From the late 1950s, South African photographer Ernest Cole chronicled the horrors of racial segregation for publications such as the New York Times. He fled his home country in 1966, arriving in New York at the height of the American civil rights movement. He was initially impressed by the advances the country had made, but he soon became disillusioned by the reality of racial division in the US. His works, which were recently rediscovered and are now the focus of a new documentary, focused on the parallels between apartheid in his native country and segregation in the US.

What we learned

Staffordshire firms are fighting to keep the county’s ceramics tradition alive

A workshop producing fake Picassos and Rembrandts has been found in Rome

Artists in the US are urging the National Endowment for the Arts to roll back Trump’s restrictions

The National Gallery of Australia was accused of censorship after covering up Palestinian flags at an exhibition

Indigenous art is coming to London after the Venice Biennale backlash

The political street artist Peter Drew is posting his workouts in the name of narcissism

A German court has ruled in a copyright case that Birkenstocks are not works of art

Masterpiece of the week

Ulysses after the Shipwreck by Jean-Charles Cazin, circa 1800-84

The Odyssey by Homer is not just a very early literary masterpiece but a precociously modern one.
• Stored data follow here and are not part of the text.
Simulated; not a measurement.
{"formula": "RbAgAc2F8", "space_group": "Pmmm", "property": "spin–orbit splittings at the band edges", "method": {"name": "r²SCAN with spin–orbit coupling", "program": "dft", "known_error": "In our tests on 11 semiconductors with no atom heavier than tellurium, r²SCAN's split-off energies were typically 5% under the measured ones (in Carrier and Wei, arXiv:cond-mat/0403409), while its gaps are usually too narrow, and its spin splittings have had only one test against measurement (Sakano et al., arXiv:1205.3005)."}, "notes": ["The bands, and so the gap, were made self-consistent with spin–orbit coupling, with no atom moved.", "The crystal has an inversion, which with time reversal keeps every level twofold, so no band's spins are split.", "The remaining notes are on the crystal's structure and ground state.", "r²SCAN puts Cu's and Ag's filled d levels too high, so such a compound's gap is typically 1 to 2 eV too narrow, and can close.", "With spin–orbit coupling a gap in r²SCAN is usually too narrow, so it needn't be nearer the real one than the gap without."], "values": {"r²SCAN_gap_without_the_coupling_eV": 3.85, "r²SCAN_gap_with_the_coupling_eV": 3.69, "valence_top_at": "Γ", "conduction_bottom_at": "Γ", "valence_spin_splitting_meV": 0, "valence_spin_splitting_coefficient_α_eV_Å": 0, "conduction_spin_splitting_meV": 0, "conduction_spin_splitting_coefficient_α_eV_Å": 0}, "structure": {"cell": {"a": 4.234, "b": 6.137, "c": 8.428}, "sites": [["Rb", "1a", 0, 0, 0], ["Ag", "1c", 0, 0, 0.5], ["Ac", "2t", 0.5, 0.5, 0.2553], ["F", "2o", 0.5, 0.2851, 0], ["F", "2p", 0.5, 0.2673, 0.5], ["F", "4u", 0, 0.2766, 0.2635]], "relaxed_in": "r²SCAN", "starting_structure": "a calculated one from the Alexandria database"}, "ground_state": {"method": "r²SCAN", "program": "dft", "energy_above_hull_meV_per_atom": 67, "magnetic_order": "none"}, "notes_on_the_results": {"notes": ["Without the coupling, the valence edge at Γ has three levels within 235 meV. With it, the second pair of levels there lies 140 meV lower than the first, and the third 305 meV lower. The closest fit to one threefold level has a split-off energy of 162 meV, with the reverse of the coupling's sign in p orbitals. That doesn't count as a value, since the fit misses one of the levels by 19 meV.", "Without the coupling, the conduction edge isn't a threefold level that lies clear of the other bands, so it gets no split-off energy.", "The remaining notes are on the crystal's structure and ground state.", "The crystal's relaxation began in space group P2/m with 12 atoms in the primitive cell, and ended within 0.03 Å of the higher symmetry of space group Pmmm."]}, "run_times": {"this_property": ["r²SCAN+SOC single point with band energies (12 atoms, 48 k-points, with a search for the band edges over many further k-points): 3.7 min on 16 vCPUs (Intel Xeon)."]}}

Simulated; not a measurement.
{"formula": "LaZrGe", "space_group": "P4/nmm", "property": "magnetic moments under pressure", "method": {"name": "r²SCAN, from cells of slightly less and more volume with the shape and atoms relaxed, at 0 K", "program": "dft", "known_error": "In our tests of r²SCAN on three strongly magnetic metals, the net moment's fall with pressure was within 12% of the measured one in two of them, but three times too small in YFe₂, and in 29 crystals whose d ln m/d ln V was 1 or more, another meta-GGA found no magnetic order in half, and typically differed by a factor of two in the rest."}, "notes": ["The remaining notes are on the crystal's structure and ground state.", "r²SCAN can give a metal moments that are too large, or that the real one lacks, and can choose the wrong order."], "caution": "Some of these results are doubtful; see the notes after them.", "structure": {"origin_choice": 2, "cell": {"a": 4.315, "c": 8.367}, "sites": [["La", "2c", 0.25, 0.25, 0.3523], ["Zr", "2a", 0.75, 0.25, 0], ["Ge", "2c", 0.25, 0.25, 0.7674]], "relaxed_in": "r²SCAN", "starting_structure": "a calculated one from the Alexandria database"}, "values": {"log_moment_slope_with_log_volume": 1.43, "hydrostatic_bulk_modulus_GPa": 64.7}, "ground_state": {"method": "r²SCAN", "program": "dft", "energy_above_hull_meV_per_atom": 41, "magnetic_order": "antiferromagnetic", "kind_of_order_is_decided_in_this_method": false}, "notes_on_the_results": {"notes": ["With 2% less and more volume (steps of 0.02 in ln V), and the shape and atoms relaxed, in the same magnetic order, the pressure changes by +1.35 and −1.24 GPa, which is a bulk modulus of 64.7 GPa. Each 1% of volume changes a by 0.28% and c by 0.45%.", "The integral of the spin density's size, which is 0.39 μB per atom, changes by −2.96% when squeezed and by +2.75% when stretched, so d ln m/d ln V is 1.43.", "Its elastic constants didn't settle whether the structure is mechanically stable, and these results are for it with its symmetry kept.", "The remaining notes are on the crystal's structure and ground state.", "The magnetic order is undecided, since the lowest states are too close to rank with confidence."]}, "run_times": {"this_property": ["r²SCAN relaxation in a fixed cell, 7 runs (12 atoms, 256 k-points, spin-polarised): from 40 s (2 steps) to 2.4 min (4 steps) on 16 vCPUs (Intel Xeon), summing to 9.1 min."]}}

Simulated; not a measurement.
{"formula": "C9H13N5O3", "space_group": "P-1", "property": "Bader charges", "method": {"name": "r²SCAN+rVV10, with Bader's analysis of the density", "program": "our DFT code", "known_error": "In our tests on over 100 crystals, our DFT code's and VASP's mean charges of an element differed by 0.01 e in the median, and by about 0.3 e at most, in perchlorates, where our DFT code's match a calculation with all the electrons."}, "notes": ["Sites are numbered by element in the order of the structure's list, and are given only where an element's atoms differ by 0.05 e or more.", "A Bader charge is not an oxidation state: in a salt it's usually smaller, and in an alloy it also counts how the atoms share the space.", "Our own script averages the atoms' charges, and gives any maximum of the density on a bond between two like atoms of a non-metal or metalloid to those atoms.", "The remaining notes are on the crystal's structure and ground state.", "In a crystal of molecules, the gap in r²SCAN+rVV10 was typically 35 to 45% narrower than by G₀W₀ in our tests."], "structure": {"cell": {"a": 7.31, "b": 8.296, "c": 8.886, "alpha": 89.92, "beta": 92.26, "gamma": 109.05}, "sites": [["C", "2i", 0.0868, 0.3304, 0.0219], ["C", "2i", 0.1047, 0.3597, 0.7572], ["C", "2i", 0.134, 0.3653, 0.2585], ["C", "2i", 0.1571, 0.8771, 0.1408], ["C", "2i", 0.2388, 0.4803, 0.045], ["C", "2i", 0.2465, 0.0029, 0.5428], ["C", "2i", 0.3335, 0.5836, 0.9256], ["C", "2i", 0.3411, 0.6011, 0.6492], ["C", "2i", 0.3618, 0.1172, 0.6671], ["H", "2i", 0.121, 0.3496, 0.3791], ["H", "2i", 0.1218, 0.9948, 0.129], ["H", "2i", 0.1069, 0.9199, 0.5779], ["H", "2i", 0.2175, 0.8715, 0.2534], ["H", "2i", 0.2047, 0.9605, 0.8257], ["H", "2i", 0.2257, 0.0809, 0.4492], ["H", "2i", 0.2281, 0.6287, 0.5808], ["H", "2i", 0.2615, 0.8723, 0.0582], ["H", "2i", 0.3276, 0.9225, 0.5032], ["H", "2i", 0.3659, 0.6038, 0.2574], ["H", "2i", 0.3934, 0.1426, 0.8957], ["H", "2i", 0.4023, 0.5224, 0.5831], ["H", "2i", 0.453, 0.7184, 0.6845], ["O", "2i", 0.0498, 0.3103, 0.6282], ["O", "2i", 0.4652, 0.722, 0.9375], ["O", "2i", 0.502, 0.7521, 0.3637], ["N", "2i", 0.0204, 0.2577, 0.1543], ["N", "2i", 0.0156, 0.2721, 0.881], ["N", "2i", 0.266, 0.4998, 0.1984], ["N", "2i", 0.2595, 0.5099, 0.7845], ["N", "2i", 0.3148, 0.0709, 0.8076]], "relaxed_in": "r²SCAN+rVV10", "starting_structure": "a measured one from the Crystallography Open Database"}, "values": {"mean_charges_e": {"C": 0.89, "H": 0.18, "O": -1.25, "N": -1.31}, "charges_of_unlike_sites_e": {"C1": 0.99, "C2": 1.92, "C3": 1.06, "C4": 0.31, "C5": 0.46, "C6": -0.03, "C7": 1.43, "C8": 0.32, "C9": 1.53, "H1": 0.17, "H2": 0.06, "H3": 0.05, "H4": 0.1, "H5": 0.49, "H6": 0.04, "H7": 0.07, "H8": 0.07, "H9": 0.07, "H10": 0.57, "H11": 0.5, "H12": 0.06, "H13": 0.08, "N1": -1.26, "N2": -1.33, "N3": -1.37, "N4": -1.24, "N5": -1.35}, "mean_basin_volumes_Å3": {"C": 7.3, "H": 5.3, "O": 17.2, "N": 13.5}}, "ground_state": {"method": "r²SCAN+rVV10", "program": "our DFT code", "energy_above_hull_meV_per_atom": 132, "magnetic_order": "none"}, "notes_on_the_results": {"notes": ["The remaining notes are on the crystal's structure and ground state.", "Its volume ends 5% smaller than in the measured structure from which it began. The calculation leaves out thermal and zero-point expansion."]}, "run_times": {"this_property": ["Our DFT code, r²SCAN+rVV10 single point with Bader charges (60 atoms, 72 k-points): 33 s on 16 vCPUs (AMD EPYC)."]}}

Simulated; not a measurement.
{"formula": "BaS", "space_group": "Fm-3m", "property": "relaxed structure and ground state", "method": {"name": "r²SCANh", "program": "dft", "in_general": "The crystal is relaxed with density functional theory in a plane-wave PAW code, using r²SCANh, a hybrid of r²SCAN with a tenth of exact exchange, with spin. DFT starts from a learned potential's guess (PET-MAD or PET-OMat) where that lies near the starting structure, and from the starting structure too where the guess goes far. A few collinear magnetic orders are tried wherever a moment survives, and the relaxation keeps the starting symmetry unless such an order lowers it. All this is at 0 K, for perfectly ordered crystals, without zero-point energy, spin–orbit coupling, a Hubbard U or long-range dispersion forces. Here r²SCAN relaxes each crystal first and searches its magnetic orders. r²SCANh then relaxes it again on a coarser k-mesh, and its energy is corrected to the usual mesh by the change that r²SCAN shows between the two. That leaves an error of about 2 meV per atom in an insulator, and up to 20 in a metal. Where both functionals give a crystal no moments and a gap of over 0.15 eV, and r²SCAN shows that the coarser mesh displaces its structure, that is corrected in the same way."}, "values": {"volume_Å3_per_atom": 33.16, "density_g_per_cm3": 4.24, "formation_energy_eV_per_atom": -2.472, "band_gap_eV": 3.15, "least_direct_gap_eV": 3.28, "magnetic_order": "none"}, "structure": {"cell": {"a": 6.425}, "sites": [["Ba", "4a", 0, 0, 0], ["S", "4b", 0.5, 0.5, 0.5]], "relaxed_in": "r²SCANh", "starting_structure": "a measured one from the Crystallography Open Database", "before_relaxation": {"space_group": "Fm-3m", "cell": {"a": 6.388}, "sites": [["Ba", "4a", 0, 0, 0], ["S", "4b", 0.5, 0.5, 0.5]]}}, "measured": ["Measured at an unlisted temperature: a = 6.388 Å (Wyckoff, Crystal Structures, volume 1, 1963; COD 9008600). The relaxed volume is 1.8% larger."], "notes_on_the_results": {"notes": ["Relaxed BaS: space group Fm-3m, 2 atoms in the primitive cell, 33.16 Å³ per atom, 4.24 g/cm³", "Neighbours: Ba has 6 S at 3.21 Å [BaS₆ octahedron]. S has 6 Ba at 3.21 Å.", "Formation energy: −2.472 eV per atom, from bcc Ba (space group Im-3m) and orthorhombic S₈ (space group Fddd).", "Magnetism: no moments.", "r²SCAN had relaxed the crystal to 33.16 Å³ per atom.", "Band gap (r²SCANh): 3.15 eV, indirect, from Γ to X. The least direct gap is 3.28 eV, at X. On this structure r²SCAN's gap is 2.58 eV, and its least direct gap is 2.69 eV."]}, "run_times": {"this_calculation": ["r²SCAN single point, 3 runs (2 atoms): from 1 s (4×4×4 k-mesh) to 4 s (5×5×5 k-mesh, spin-polarised) on 4 vCPUs (Intel Xeon), summing to 7 s.", "r²SCAN relaxation (2 atoms, 5×5×5 k-mesh, 4 steps): 4 s on 4 vCPUs (Intel Xeon 6975P-C).", "r²SCANh relaxation (2 atoms, 4×4×4 k-mesh, 2 steps): 4 s on 16 vCPUs (Intel Xeon).", "r²SCAN single point with band energies, 3 runs (2 atoms, 5×5×5 k-mesh): from 1 s (bands at 12 k-points) to 3 s (bands at 47 k-points) on 4 vCPUs (Intel Xeon), summing to 5 s.", "r²SCANh single point with band energies (2 atoms, 5×5×5 k-mesh, bands at 2 k-points): 5 s on 16 vCPUs (Intel Xeon).", "Together these used 3.5 vCPU-minutes."]}}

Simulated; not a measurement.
{"formula": "SrMgNiGa", "space_group": "R3m", "property": "plasma frequency and Fermi velocity", "method": {"name": "r²SCAN", "program": "The DFT code and BoltzTraP2 26.3.1", "known_error": "In our tests on 28 metals, its plasma frequencies missed the measured ones by 13% in the median and were mostly too high, most of all in the magnets Fe and FeSn, at 1.7 and 2.6 times the measured."}, "notes": ["BoltzTraP2 interpolated the bands from 264 irreducible k-points. The sums over the Fermi surface are at 300 K, without spin–orbit coupling. The plasma frequency is Drude's, unscreened. All electrons are taken to have one mean free path λ, which isn't calculated. Correlations that make electrons heavier are left out."], "structure": {"cell": {"a": 4.286, "c": 17.542}, "sites": [["Sr", "3a", 0, 0, 0], ["Mg", "3a", 0, 0, 0.1861], ["Ni", "3a", 0, 0, 0.4639], ["Ga", "3a", 0, 0, 0.7914]], "relaxed_in": "r²SCAN", "starting_structure": "a calculated one from the Alexandria database"}, "values": {"plasma_frequency_eV": 4.4, "rms_fermi_velocity_1e5_m_per_s": 5.81, "resistivity_times_mean_free_path_1e-16_ohm_m2": 16.0, "lowest_plasma_frequency_eV": 2.02, "highest_plasma_frequency_eV": 5.2, "resistivity_times_mean_free_path_along_best_axis_1e-16_ohm_m2": 12.0, "resistivity_times_mean_free_path_along_worst_axis_1e-16_ohm_m2": 48.4}, "ground_state": {"method": "r²SCAN", "program": "dft", "energy_above_hull_meV_per_atom": 113, "magnetic_order": "none"}, "notes_on_the_results": {"notes": ["The plasma frequency is 5.20 eV in the ab plane and 2.02 along c, with a root mean square of 4.40. On their own k-mesh, these sums have 0.51 states per eV and atom at the Fermi level.", "The resistivity times λ is 12.0 × 10⁻¹⁶ Ω m² in the ab plane and 48.4 along c, with a harmonic mean of 16.0."]}, "run_times": {"this_property": ["r²SCAN single point with band energies, 3 runs (4 atoms, 500 k-points): from 12 s (bands at 98 k-points) to 15 s (bands at 320 k-points) on 4 vCPUs (AMD EPYC), summing to 42 s.", "BoltzTraP2, band interpolation and Boltzmann transport, 2 runs (4 atoms, 3 bands): 5 s (264 irreducible k-points) and 6 s (98 irreducible k-points) on 4 vCPUs (AMD EPYC).", "Together these used 3.5 vCPU-minutes."]}}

Its hero Odysseus, often known, as here, by the Latin version of his name Ulysses, is driven from one peril to another as he tries to get home from the Trojan war. Meanwhile, his wife, Penelope, and son Telemachus are persecuted by suitors seeking to take over his house. There are deep psychological resonances that make it more like a novel than a string of magic tales. In this painting, a French artist from the era of Zola homes in on that realism to portray Ulysses plunged into introspective thought on a sunny but bleak beach. The harshly lit rocks and low hills covered in sparse grass add to his solitary mood as he contemplates a shipwreck that killed his crew, stranding him far from home. This painting’s blend of prosaic reality with Greek myth may seem eccentric – yet the same idea structures James Joyce’s great modernist work Ulysses.